* _Document passage_
--- --- ---

The AS query_statement clause specifies the standard SQL query that is used to generate the training data. See the Standard SQL Query Syntax page for the supported SQL syntax of the query_statement clause.

All columns referenced by the query_statement are used as inputs to the model except for the columns included in input_label_cols and data_split_col.

Supported inputs

The CREATE MODEL statement supports the following data types for input label and data split columns.

Supported data types for input label columns

BigQuery ML supports different Standard SQL data types depending on the model type. Supported data types for input_label_cols include:

Model type Supported label types
regression models INT64
NUMERIC
BIGNUMERIC
FLOAT64
classification models Any groupable data type

Supported data types for data split columns

BigQuery ML supports different Standard SQL data types depending on the data split method. Supported data types for data_split_col include:

Data split method Supported column types
custom BOOL
seq INT64
NUMERIC
BIGNUMERIC
FLOAT64
TIMESTAMP

Limitations

CREATE MODEL statements must comply with the following rules:

  • Only one CREATE statement is allowed.

--- --- ---

* _What to work on_
According to the passage on the CREATE MODEL statement, which column type is supported when the data split method is custom?

* _Information supplied_
--- --- ---

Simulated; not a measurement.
{"formula": "Sc4ZrGa5", "space_group": "P4/mmm", "property": "altermagnetism and spin splitting", "method": {"name": "r²SCAN", "program": "dft", "known_error": "Its classing of a given order agreed with a second analysis for all 137 antiferromagnets in our tests, so it is as sure as the calculated order and structure."}, "caution": "The crystal's structure or ground state is in some doubt; see the notes after the results.", "values": {"is_altermagnet": false, "largest_spin_moment_within_a_sphere_μB": 0.27}, "structure": {"cell": {"a": 3.058, "c": 19.865}, "sites": [["Sc", "2g", 0, 0, 0.2007], ["Sc", "2g", 0, 0, 0.4001], ["Zr", "1a", 0, 0, 0], ["Ga", "1d", 0.5, 0.5, 0.5], ["Ga", "2h", 0.5, 0.5, 0.101], ["Ga", "2h", 0.5, 0.5, 0.3006]], "relaxed_in": "r²SCAN", "starting_structure": "a calculated one from the Alexandria database"}, "ground_state": {"method": "r²SCAN", "program": "dft", "energy_above_hull_meV_per_atom": 69, "magnetic_order": "antiferromagnetic", "kind_of_order_is_decided_in_this_method": false}, "notes_on_the_results": {"notes": ["In the calculated order, spins are parallel out to 3.06 Å, and opposed in all of the Sc1–Sc2 pairs at 3.96 Å and in all of the Sc2–Sc2 pairs at 3.97 Å. An element's sites are numbered as they come in the structure. The real crystal's pattern can be another.", "It isn't an altermagnet, since an inversion takes one spin's atoms to the other's, which makes the two spins' bands the same at every k-point. None of the orders that were searched is one.", "The remaining notes are on the crystal's structure and ground state.", "The magnetic order is undecided, since the lowest states are too close to rank with confidence. DFT often gives a metal weak moments that the real one lacks, so this one's may not be real."]}}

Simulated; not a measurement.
{"series": "N adatoms on faces of Cu", "what_changes": "the face", "about": "These values are gathered from the members' own records, and the series may have further members that aren't given here. A pair of members is compared in the methods that have both. The methods disagree on it if two put it in opposite orders, each by more than any stated margin, and it's otherwise too close to tell if one is within that margin. Signs are counted likewise. A percentage is null where the mean size is within the margin. Agreement between methods doesn't show that they're right.", "quantities": [{"quantity": "barrier for hopping, in the easiest direction, in eV", "methods_and_checks": ["Plane-wave PAW in the DFT code. Sites and paths were searched on a learned potential that was corrected to each member's first method, and were converged in every semilocal one, while any hybrid's values are single points. A barrier for hopping is the highest saddle on the lowest route that was found from the adatom's lowest site to a copy of it, less that site's energy. On flat faces, mostly of metals, r²SCAN+rVV10's barriers have a median error of 28% against 84 measurements, which misses our mark of 20%."], "members": [{"member": "Cu(100)", "r²SCAN+rVV10": 1.742, "PBEsol": 1.733, "RPBE": 1.439}, {"member": "Cu(111)", "r²SCAN+rVV10": 0.272, "PBEsol": 0.286, "RPBE": 0.28}], "agreement": {"margin": 0.02, "all methods": {"on_each_member's_sign": {"agree": 2, "disagree": 0}, "on_each_pair's_order": {"agree": 1, "disagree": 0}}, "PBEsol against r²SCAN+rVV10": {"on_each_member's_sign": {"agree": 2, "disagree": 0}, "on_each_pair's_order": {"agree": 1, "disagree": 0}, "mean_difference": 0.0025, "mean_absolute_difference_as_percent_of_the_mean_size": 1.1, "mean_absolute_difference_in_changes_between_members_as_percent_of_their_mean_size": 1.6}, "RPBE against r²SCAN+rVV10": {"on_each_member's_sign": {"agree": 2, "disagree": 0}, "on_each_pair's_order": {"agree": 1, "disagree": 0}, "mean_difference": -0.147, "mean_absolute_difference_as_percent_of_the_mean_size": 15.4, "mean_absolute_difference_in_changes_between_members_as_percent_of_their_mean_size": 21.2}}}, {"quantity": "adsorption energy, in eV", "methods_and_checks": ["Plane-wave PAW in the DFT code. Sites and paths were searched on a learned potential that was corrected to each member's first method, and were converged in every semilocal one, while any hybrid's values are single points. An adsorption energy is from the clean slab and the free atom, and is negative where the atom binds. Against 26 measured adsorption energies of metal atoms, nearly all on metals, r²SCAN+rVV10's median error is 26% (0.53 eV; always guessing the measured median gives 15%), and it binds too strongly in 21. That misses our mark of 10%."], "members": [{"member": "Cu(100)", "r²SCAN+rVV10": -4.619, "PBEsol": -5.257, "RPBE": -4.186}, {"member": "Cu(111)", "r²SCAN+rVV10": -3.424, "PBEsol": -4.12, "RPBE": -3.303}], "agreement": {"margin": 0.02, "all methods": {"on_each_member's_sign": {"agree": 2, "disagree": 0}, "on_each_pair's_order": {"agree": 1, "disagree": 0}}, "PBEsol against r²SCAN+rVV10": {"on_each_member's_sign": {"agree": 2, "disagree": 0}, "on_each_pair's_order": {"agree": 1, "disagree": 0}, "mean_difference": -0.667, "mean_absolute_difference_as_percent_of_the_mean_size": 16.6, "mean_absolute_difference_in_changes_between_members_as_percent_of_their_mean_size": 4.9}, "RPBE against r²SCAN+rVV10": {"on_each_member's_sign": {"agree": 2, "disagree": 0}, "on_each_pair's_order": {"agree": 1, "disagree": 0}, "mean_difference": 0.277, "mean_absolute_difference_as_percent_of_the_mean_size": 6.9, "mean_absolute_difference_in_changes_between_members_as_percent_of_their_mean_size": 26.1}}}]}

--- --- ---

* _Exercise response_
BOOL